Law Enforcement As a Profession

It's a trap to think about law enforcement just in terms of what goes on in your jurisdiction. We, as human beings, tend to get caught up in what occurs in our own little world, to the detriment of our agencies and ourselves.

What I wish I learned in the police academy was to look at law enforcement from a strategic point of view. Right now, you are a new officer, but where are you going to be in 20 years, with another possible 10 to go? Today's new patrol officer is going to be the chief of police in the year 2035. Think about that!

What will the state of law enforcement be not only nationwide, but worldwide? After the events of 9/11, I don't think anyone in law enforcement can afford not to take a worldview of political, technological, and sociological events. You might be among the senior police administrators setting law enforcement policy two or three decades from now.

Your agency will provide you with many training and educational opportunities during your career, but you can and must do more. Educational opportunities outside the law enforcement arena are going to be imperative for the New Millennium law enforcement professional.

Higher education, including even doctorate degrees, will be the norm, not the exception. I recommend studying subjects outside the criminal justice field for a more rounded educational experience.
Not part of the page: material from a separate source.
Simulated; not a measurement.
{"formula": "Sc2ZrO", "space_group": "Cmmm", "property": "plasma frequency and Fermi velocity", "method": {"name": "r²SCAN", "program": "The DFT code and BoltzTraP2 26.3.1", "known_error": "In our tests on 28 metals, its plasma frequencies missed the measured ones by 13% in the median and were mostly too high, most of all in the magnets Fe and FeSn, at 1.7 and 2.6 times the measured."}, "notes": ["BoltzTraP2 interpolated the bands from 620 irreducible k-points. The sums over the Fermi surface are at 300 K, without spin–orbit coupling. The plasma frequency is Drude's, unscreened. All electrons are taken to have one mean free path λ, which isn't calculated. Correlations that make electrons heavier are left out."], "values": {"plasma_frequency_eV": 2.51, "rms_fermi_velocity_1e5_m_per_s": 2.34, "resistivity_times_mean_free_path_1e-16_ohm_m2": 19.5, "lowest_plasma_frequency_eV": 1.67, "highest_plasma_frequency_eV": 3.09, "resistivity_times_mean_free_path_along_best_axis_1e-16_ohm_m2": 13.0, "resistivity_times_mean_free_path_along_worst_axis_1e-16_ohm_m2": 40.8}, "structure": {"cell": {"a": 5.199, "b": 8.727, "c": 6.297}, "sites": [["Sc", "8n", 0, 0.332, 0.2467], ["Zr", "2a", 0, 0, 0], ["Zr", "2d", 0, 0, 0.5], ["O", "4e", 0.25, 0.25, 0]], "relaxed_in": "r²SCAN", "starting_structure": "a calculated one from the Alexandria database"}, "ground_state": {"method": "r²SCAN", "program": "dft", "energy_above_hull_meV_per_atom": 89, "magnetic_order": "none"}, "notes_on_the_results": {"notes": ["The plasma frequency is 3.09 eV along c, 2.54 along a and 1.67 along b, with a root mean square of 2.51. On their own k-mesh, these sums have 0.78 states per eV and atom at the Fermi level.", "The resistivity times λ is 13.0 × 10⁻¹⁶ Ω m² along c, 19.1 along a and 40.8 along b, with a harmonic mean of 19.5.", "The remaining notes are on the crystal's structure and ground state.", "Another structure of this formula, one from Alexandria in space group P6_3/mmc, lies 56 meV per atom below the crystal."]}, "run_times": {"this_property": ["r²SCAN single point with band energies (8 atoms, 360 k-points, bands at 111 k-points): 25 s on 4 vCPUs (AMD EPYC).", "r²SCAN single point with band energies, 4 runs (8 atoms, 360 k-points): from 9 s (bands at 246 k-points) to 15 s (bands at 320 k-points) on 16 vCPUs (AMD EPYC), summing to 45 s.", "BoltzTraP2, band interpolation and Boltzmann transport, 3 runs (8 atoms): from 3 s (5 bands, 111 irreducible k-points) to 5 s (6 bands, 246 irreducible k-points) on 4 vCPUs (AMD EPYC), summing to 12 s.", "Together these used 14 vCPU-minutes."]}}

Study what interests you. Possibly the best knowledge you will gain from continuing higher education will come from interaction with professionals outside the criminal justice field. Their insight and perceptions of law enforcement will be critical to successfully policing in a technologically advancing society.

If I can offer one final piece of advice, it would be this: Avoid the tendency, as a new police officer, to focus on just what goes on in and around the immediate vicinity of your police car. You are not just a police officer; now you are a leader in your community.

People of all ages, races, and religions will be looking to you to solve their problems and lead them in the right direction, at points in their life where they cannot make good decisions for themselves. This is a great challenge, but also a wonderful opportunity to make a difference in the world.

Hopefully, this is a central reason behind your becoming a police officer. If you can keep this ideal healthy throughout the life of your career, the police profession will remain personally fulfilling at each stage of the game.